Use the passage on social media sharing to answer these questions.
(a) How many images are in the photo library launched by the DOVE campaign?
(b) What is the primary sharing vehicle of Careerists?
(c) How many strategies does the passage say you can implement?

# SELECTED PASSAGE
[Start of Attachment]
When we see or create an image that enlivens us, we send it to others to give them a bit of energy and effervescence. Every gift holds the spirit of the gifter.
— Abigail Posner (Google)
If you take a look at the some of the most successful social media campaigns of 2019, you’ll see this is true:
DOVE — “Project #ShowUs”
The campaign centers on shattering beauty stereotypes by launching a photo library of 5000 images, created by women and non-binary individuals.
DOVE strategically leveraged the emotional power of UGC (User Generated Content) to let real people themselves led this campaign. This translated into a deeper connection between audiences and the commercial message — actually, according to data, “76 percent of consumers believe the content that average people share is more honest than advertising from brands.”
GILETTE — #TheBestMenCanBe
The campaign is a positive reinforcement of men who are leaders, supporters and mentors in the wake of the #MeToo movement. By tapping into emotions, GILETTE challenged male roles and reinforced positive male role models.
No doubt creativity played a huge role on both campaigns. However, from a scientific perspective, we can now understand why they become so popular. Tapping into emotion is key when it comes to brand communication. This is the right approach to connect with customers on a deeper level. One that ultimately means “shares”.
3. People have different Social Sharing Personas
Referring back to the New York Times article we discussed earlier, data showed that there’s six online sharer personas defined by emotional motivations, desired presentation of self, and role of sharing in life.
- Altruists: helpful and reliable. They are motivated to share by being seen as thoughtful and connected. Their primary sharing vehicle is email.
- Careerists: valuable and networked. They are motivated to share by being seen as intelligent. Their primary sharing vehicle is LinkedIn.
- Hipsters: young and popular. They are motivated to share by being seen as cutting edge and creative. You will find them using multiple social networks or sharing vehicles, but not email.
- Collectors: relaxed, thoughtful and always making plans. They are motivated to share by being seen as creative. Their primary sharing vehicles are email and Facebook.
- Selectors: resourceful and careful. They are motivated to share by being seen as thoughtful and informative. Their preferred sharing vehicle is email.
- Boomerangs: sharers respond to reaction, validation, and empowerment. Their primary sharing vehicles are Twitter and Facebook.
For any social media content, your audience comprises a subset of these personas. Understanding them, especially the ones that you want to target is very important in order to increase content success and the number of shares.
There are three strategies you can implement in this field:
- Study the sharing patterns of your audience to understand which of these personas are interacting with your content;
- Identify the social networks that your audience is sharing your content on;
- Create content that is relevant to the personas you want to attract.
[End of Attachment]
# SOURCE MATERIAL
[Start of Attachment]
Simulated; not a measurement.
{"formula": "K2MnF5·H2O", "space_group": "P2_1/m", "property": "lattice thermal conductivity", "of": {"temperature_K": 600}, "method": {"name": "the phonons' Boltzmann equation with three-phonon, four-phonon and isotope scattering but none by spins, and wave-like tunnelling between branches, on forces from r²SCAN+U", "program": "The DFT code, phono3py 4.13 and FourPhonon 1.3, with our own scripts for the force constants", "known_error": "In our tests near 300 K, some in PBEsol, crystals that were too anharmonic for this method or had imaginary modes came out at 0.3 to 4 times the measured value."}, "notes": ["The forces are those of the antiferromagnetic state that was calculated, at 0 K. Heat that the spins carry is left out, and so is their scattering of phonons. That scattering would lower the lattice's part, above all where the spins are disordered. In our test at 300 K, MnF₂, MnO and MnTe, and NiO and Fe₂O₃ with a U, came out at 0.7 to 1.4 times their measured conductivities, but Cr₂O₃ at 3.4 times.", "An element's sites are numbered in the order in which the structure lists them.", "Wavevectors q are in the reciprocal axes of the conventional cell.", "The remaining notes are on the crystal's structure and ground state.", "In our tests on five chlorides and bromides, the gap in r²SCAN with a U was up to 1.5 eV too narrow. We have tested no fluoride, whose gap may be several eV too narrow.", "r²SCAN+U can choose the wrong magnetic order, or give one to a crystal that really has none."], "caution": "Some of these results are doubtful; see the notes after them.", "structure": {"cell": {"a": 5.87, "b": 8.254, "c": 6.102, "beta": 96.93}, "sites": [["K", "2e", 0.0853, 0.25, 0.5269], ["K", "2e", 0.4993, 0.25, 0.1023], ["Mn", "2a", 0, 0, 0], ["O", "2e", 0.5661, 0.25, 0.5533], ["H", "4f", 0.3663, 0.6551, 0.3691], ["F", "2e", 0.946, 0.25, 1.0171], ["F", "4f", 0.2016, 0.0112, 0.2639], ["F", "4f", 0.2436, 0.0329, 0.8394]], "relaxed_in": "r²SCAN+U (U = 1.7 eV on Mn)", "starting_structure": "a measured one from the Crystallography Open Database"}, "values": {"conductivity_W_per_m_K": null}, "ground_state": {"method": "r²SCAN+U", "program": "dft", "energy_above_hull_meV_per_atom": 0, "magnetic_order": "antiferromagnetic"}, "notes_on_the_results": {"notes": ["The conductivity isn't settled, since in displacements as large as thermal motion's at 600 K the cubic forces are 33.5% of the harmonic ones, and we trust force constants of the lattice at rest only up to 30%. The fitted force constants give no imaginary phonon.", "Its phonons' widths are on average 49.6% of their frequencies, counting none as over 100%, where we trust this perturbation theory only up to 8%. Without four-phonon scattering, whose calculated rates are unsure once they are so high, the mean width would be 17.2%. The solution itself came to 1.27 W/(m K), as a mean over directions. That and the figures below may be far off, and count as no values. In our tests, crystals that were too anharmonic mostly came out at 0.4 to 0.9 times their measured conductivities, but CuI at 4 times. The force constants were fitted to the forces in 70 randomly displaced supercells, with Born charges found by perturbation theory with PBEsol+U, on the crystal as relaxed in that, with a U of 3.9 eV on Mn.", "By direction, the solution came to 0.79 W/(m K) along a, 2.00 along b and 0.92 along c, and its principal values are 0.54, 1.26 and 2.00. The lowest lies 36° from a.", "The heat capacity is 2.72 MJ/(m³ K). In displacements as large as classical thermal motion's, the cubic forces are 34% of the harmonic ones. The strongest bonds set that figure, which says little of a loosely held atom. Over all the modes, most of which carry little heat, the phonons' widths are on average 49.6% of their frequencies, and would be 17.2% without four-phonon scattering. Four-phonon collisions make 51% of the scattering of those that carry the heat.", "Half of the heat is carried by phonons below 107 cm⁻¹, and nine tenths below 362, in a spectrum that reaches 3610 and whose widest gap runs from 1650 to 3535. Half is carried by free paths of over 0.21 nm, in modes that hold 3.3% of the heat capacity. Half is carried by phonons that are faster than 1.7 km/s, and half by those that live longer than 0.12 ps. These medians follow whichever modes still carry the heat, so more scattering can raise them. Those figures are of the mean over directions. In the worst one, half of the heat is carried by modes that hold 2.0% of the heat capacity, and the carriers' velocities have a median component that way of 0.94 km/s, and their lifetimes a median of 0.12 ps. In the best, those are 2.3%, 1.5 km/s and 0.12 ps.", "By frequency, in steps of 50 cm⁻¹ from zero, the shares of the heat are 36, 12, 12, 5, 4, 5, 12, 7 and 3%, with 3% above 450. By branch, counted from the lowest at each wavevector, the first 6 carry 13, 16, 3, 6, 2 and 2%, and the other 60 together 57%.", "These are the 8 modes with the largest shares of the heat on this mesh of 315 wavevectors, each with its number of equivalent wavevectors, its frequency, speed and lifetime, and their joint share: branch 2 at q = (1/9, 0, 0), ×2, 18 cm⁻¹, 2.7 km/s, 2.3 ps, 3.1%; branch 2 at q = (0, 1/5, 0), ×2, 21 cm⁻¹, 2.6 km/s, 1.4 ps, 2.4%; branch 1 at q = (0, 1/5, 0), ×2, 16 cm⁻¹, 1.9 km/s, 1.7 ps, 1.6%; branch 4 at q = (1/9, 1/5, 0), ×4, 48 cm⁻¹, 4.2 km/s, 0.23 ps, 1.6%; branch 2 at q = (1/9, 1/5, 0), ×4, 26 cm⁻¹, 2.4 km/s, 0.70 ps, 1.5%; branch 1 at q = (1/9, 1/5, 0), ×4, 19 cm⁻¹, 1.9 km/s, 1.1 ps, 1.5%; branch 2 at q = (1/9, 1/5, −1/7), ×4, 29 cm⁻¹, 2.2 km/s, 0.77 ps, 1.4%; branch 1 at q = (0, 1/5, 1/7), ×4, 21 cm⁻¹, 2.0 km/s, 0.82 ps, 1.3%. The modes nearest Γ also stand for the longer waves that the mesh misses, so their shares, and those of the lowest frequencies, depend on the mesh. The four-phonon rates are sampled at random, so the lifetime and share of a mode that is scattered mostly that way can be far off.", "It would be 14% higher without four-phonon scattering, the same with one isotope of each element, and the same by relaxation times, which treat every collision as resisting the flow. Tunnelling between modes gives 94% of it, or 1.2 W/(m K), which is left out of the shares of the heat above. In grains of 100 nm, whose walls scatter every phonon, it is 1.26 W/(m K), or 99% as much. That includes 1.2 W/(m K) of tunnelling, which was calculated again with the walls' scattering added to the modes' widths. Of the heat in those grains, tunnelling aside, half is carried below 109 cm⁻¹ and nine tenths below 362, and the lowest three branches carry 32%. With tunnelling, the conductivity within such a grain is 0.79 W/(m K) along a, 2.00 along b and 0.92 along c. Tunnelling isn't calculated again for the mean values without four-phonon scattering and with one isotope of each element, but is held at 1.2 W/(m K).", "By the fitted force constants, the lowest optical mode at Γ is 29 cm⁻¹, with 59% of its kinetic energy on F (32% on F1 and 20% on F2) and 33% on K (25% on K1); and the lowest mode of the waves that double the cell, at q = (1/2, 0, 1/2), is 35 cm⁻¹, with 77% of its kinetic energy on F (32% on F2 and 25% on F1) and 15% on K. Under 40 cm⁻¹ the fit can be off by tens of cm⁻¹, and can hide a weak instability. A mode can be low because its atoms are heavy, so these shares needn't show which atom is held most loosely.", "At 600 K its phonons are strongly damped. Heat then also shifts their frequencies, which is left out, and can change the value by a third or more. The widths and the four-phonon share may be too high, and the conductivity too low, since the crystal has stiff bonds, with phonons up to 3610 cm⁻¹, and where such bonds swing, as in a molecular ion, this method can overstate four-phonon scattering. Hydrogen's zero-point motion is large, and its effect on the force constants is left out. In our test, r²SCAN gave LiH 1.5 times its measured conductivity, and NaH 3 times a pressed pellet's.", "A separate calculation of its harmonic spectrum, by frozen waves, found no imaginary mode at its own wavevectors."]}, "run_times": {"this_property": ["Drawing of randomly displaced supercells: 3 s on 4 vCPUs (AMD EPYC).", "r²SCAN+U single point, 74 runs (spin-polarised): from 12 s (110 atoms, 2 k-points) to 63 s (110 atoms, 2×2×2 k-mesh) on 16 vCPUs (AMD EPYC), summing to 34 min.", "PBEsol+U single point, 4 runs (22 atoms, spin-polarised): from 11 s (20 k-points, light settings) to 20 s (36 k-points) on 4 vCPUs (AMD EPYC), summing to 62 s.", "PBEsol+U single point (22 atoms, 126 k-points, spin-polarised): 20 s on 16 vCPUs (AMD EPYC).", "PBEsol+U search for the lowest filling of the orbitals, 2 runs (22 atoms, 8 k-points, spin-polarised, light settings): 11 s each on 4 vCPUs (AMD EPYC).", "PBEsol+U relaxation (22 atoms, 36 k-points, spin-polarised, 11 steps): 29 s on 16 vCPUs (AMD EPYC).", "PBEsol+U single point with band energies, 3 runs (22 atoms, 126 k-points, spin-polarised): from 21 s (bands at 54 k-points) to 33 s (bands at 133 k-points) on 16 vCPUs (AMD EPYC), summing to 76 s.", "PBEsol+U DFPT permittivity and Born charges with their ground state (22 atoms, 60 k-points, further k-points of its own for the field's response, spin-polarised): 55 s on 16 vCPUs (AMD EPYC).", "phono3py and FourPhonon, phonon Boltzmann transport with three-phonon scattering and randomly sampled four-phonon processes, after a fit of force constants to given forces (22 atoms, 315 three-phonon q-points): 6.2 min on 16 vCPUs (AMD EPYC).", "Together these used 12 vCPU-hours."]}}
[End of Attachment]
# ANSWER FOR THIS EXERCISE
(a) 5000
(b) LinkedIn
(c) Three